UC Davis Physics REU Program, Summer 2020

Students' names link to their final papers. Advisors' names link to the research group web pages.


Coupled cavities, as in the Tavis-Cummings-Hubbard model which Amelia Broman used.

Brianna Billingsley (Washington and Jefferson College; advisors Valentin Taufour and Richard Scalettar studied trends in magnetic behavior for crystals with different lattice structures. The Ising model sets up spin-1/2 particles in a lattice, mimicking the atomic spins in a crystal. The particles are assumed to orient only up or down relative to a particular axis, and interactions between neighboring particles can favor their aligning in the same direction. She wrote Monte Carlo code in Python to find various quantities, including the magnetic susceptibility, which shows how easily spins reorient if an external magnetic field is applied, and the specific heat, which can indicate a phase transition. One of the main discoveries was that the Curie temperature is essentially determined by the number of nearest neighbors in the lattice.

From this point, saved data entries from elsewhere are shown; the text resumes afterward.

Calculated properties

According to r²SCAN+rVV10, a neutral W vacancy (site 1 of 2) in Nb1 S8 Ta1 W2 (No. 156) (supercell size: 36 atoms) has a density of states N(E) averaged over approximately EF ± 0.4 eV of 0.383 states/eV per atom.

At the MACE-MPA-0 (machine-learned potential) level, HfTiGe (P-62m) shows an E_form of -0.69 eV atom⁻¹.

According to PBEsol+SOC, P on the O site in Cl2 H2 Mn1 O1 (No. 62) (x_P = 25%) (remark: doubtful: the moment doesn't fit the electron count, so bands are partly filled on this k-mesh) has a total spin magnetic moment of the cell of 20.2 Bohr magnetons, a maximum local spin moment of 4.454 Bohr magnetons and a largest absolute orbital contribution to an atom's magnetic moment of 0.001 Bohr magnetons.

At the r2SCAN level, K on the Sr site in ordered Sr0.5Ca0.5Ag (No. 123) (1 of 8 replaced) shows a density of states N(E) averaged over approximately EF ± 0.4 eV of 0.648 states/eV per atom.

At the PBEsol level, Sc2SbTe (R3m) shows an E_form of -1.07 eV atom⁻¹.

At the r²SCAN+D3(BJ) level, a 2D form of Br1 Rh1 Te1 (No. 12) (layer number N = 1) shows an E_vac − E_CBM of 4.34 eV.

At the r2SCAN level, Cu1 Pd4 (110) (No. 139) (7.7 Å thick film) shows a surface energy per unit area of 1.75 J m⁻².

At the r²SCAN+SOC level, L12 TaCo3 (No. 221) shows a density of states N(E) averaged over approximately EF ± 0.4 eV of 0.801 states/eV per atom.

According to r²SCAN+D3(BJ), Sb substituting for Po (6-fold site) in RaPo3 (P4/mbm) (1 in 24) has a calculated electronic gap between occupied and empty levels of 0.000 eV.

At the SOGGA level, a neutral K interstitial in K4Cu2AsSb (Amm2) (32-atom cell) shows a calculated max. energy gap near EF of 0.745 eV and a calculated electronic gap between occupied and empty levels of 0.000 eV.

At the PET-OMat-S+D3(BJ) (machine-learned potential) level, P2Se3 (C2/m) shows a volume per atom of 21.4 Å³/atom.

According to HSE06, the (110) surface of Ga2NP (Pmc21) (12.1 Å film) has a calculated minimum vertical band gap of 2.027 eV.

According to PBEsol, a (110)-oriented film of Cr3 W1 (approximately 8 Å thick, with Fe on the outermost Cr sites) has a density of states N(E) averaged over approximately EF ± 0.2 eV of 1.069 states/eV per atom, a spin polarisation of the electronic states near the Fermi level of 1.05 % and a maximum local spin moment of 2.695 Bohr magnetons.

According to r2SCAN, a neutral Zn-on-Cd antisite (site 1 of 3) in Cd3 Mg1 Se6 Zn2 (No. 156) (supercell size: 48 atoms) has a calculated max. energy gap near EF of 1.345 eV and a calculated electronic gap between occupied and empty levels of 1.345 eV.

According to HSE06, Bi1 S4 Tl2 Y1 (No. 10) has a calculated max. energy gap near EF of 1.374 eV and a calculated electronic gap between occupied and empty levels of 1.374 eV.

At the r2SCAN level, a (0001)-oriented film of Fe7 Ni2 (t_film ≈ 7 Å, surface ∥ parent {111}_cubic, outermost Fe → Ru) shows a magnetization M of 2.21 Bohr magnetons per atom.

Amelia Broman (Carleton College; advisors Richard Scalettar and Marina Radulaski studied how a quantum state can be transferred spatially across an array of cavities containing trapped photons. Simulations were carried out in Python. She used the Tavis-Cummings-Hubbard model, which consists of cavities that can host an electromagnetic field. Photons can be absorbed and emitted in each cavity, and can hop between adjacent cavities. This is an important model for how future qubits may be able to be entangled with one another via light-matter interactions.

   
Images of four-dimensional black holes of different rotation rates

David Carcamo (The Johns Hopkins University; advisor Mukund Rangamani focused on understanding black holes in anti-de Sitter (AdS) spacetime. AdS spacetime has a negative cosmological constant, in contrast to our universe. However, there is a formal correspondence between the behavior of a black hole in AdS spacetime and conformal field theory, which has been exploited to gain better physical insight into a number of theoretical problems ranging from cosmology to condensed matter physics. This project specifically developed a method to 'image' AdS black holes by determining how the paths of photons travelling near a black hole are bent, in four and five dimensions of spacetime.

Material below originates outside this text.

* CuBaSb<sub>2</sub> [Cmcm]: r²SCAN+rVV10 shortest Cu–Sb bond length 2.63 angstrom, shortest Ba–Sb bond length 3.56 angstrom
* Sr2CaPd6PtB2 [R-3m]: r2SCAN shortest Pd–B bond length 2.14 angstrom, shortest Pd–Pt bond length 2.89 angstrom, shortest Ca–Pd bond length 3.13 angstrom, shortest Sr–Pt bond length 3.25 angstrom
* LaNiCuGa2 [P4/nmm]: r2SCAN shortest Ni–Ga bond length 2.39 angstrom, shortest Cu–Ga bond length 2.49 angstrom, shortest La–Ga bond length 3.24 angstrom
* Mn<sub>6</sub>BP [C2]: r2SCAN shortest Mn–B bond length 2.19 angstrom, shortest Mn–P bond length 2.26 angstrom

Nuclear magnetic resonance (NMR) measurements involve displacing spins from alignment with a magnetic field and tracking their orientation as they relax back to the aligned configuration. In condensed matter systems, this sometimes reveals inhomogeneous behavior, which may arise due to complex competing interactions. In such cases, the relaxation dynamics often exhibits a distribution of relaxation rates, rather than a single time scale. Hyeonseon Choi (SUNY Polytechnic Institute, College of Nanoscale Science and Engineering; advisor Nicholas Curro investigated a novel approach to obtain this distribution of relaxation rates from experimental data. This project evaluated the effectiveness of the inverse Laplace transform technique for various known distributions, and estimated how much experimental precision is necessary to accurately obtain the distributions.

Dhruva Karkada (University of Texas, Austin; advisor Jim Crutchfield investigated how quantum information is lost to a thermal bath through decoherence. An isolated quantum bit will undergo unitary evolution under the Schrodinger equation, but in real systems it is also coupled with an environment that gives rise to stochastic dynamics. This behavior is often modeled in terms of a density matrix, and the project developed methods to visualize the dynamics in Hilbert space and how the information content evolves.


Velocity field of a bent superfluid vortex, along a particular planar slice of space

The behavior of fluids can be modelled numerically with the Navier-Stokes equation, which includes the dissipative effects of fluid viscosity. In a superfluid the viscosity vanishes, leading to much simpler equations and novel physical effects. In particular circular motion of the fluid occurs only through vortices with quantized values of angular momentum. These vortices define the entire velocity field of the helium, which changes as the vortices themselves move within the fluid. Colleen Lindenau (Stockton University; advisor Rena Zieve studied the behavior of a vortex in a specific geometry used for experimental measurements. She numerically solved the Laplace equation to satisfy the boundary conditions governing the fluid flow. Her results were promising for being able to incorporate the Laplace solution, in a numerically practical manner, into a simulation of vortex dynamics.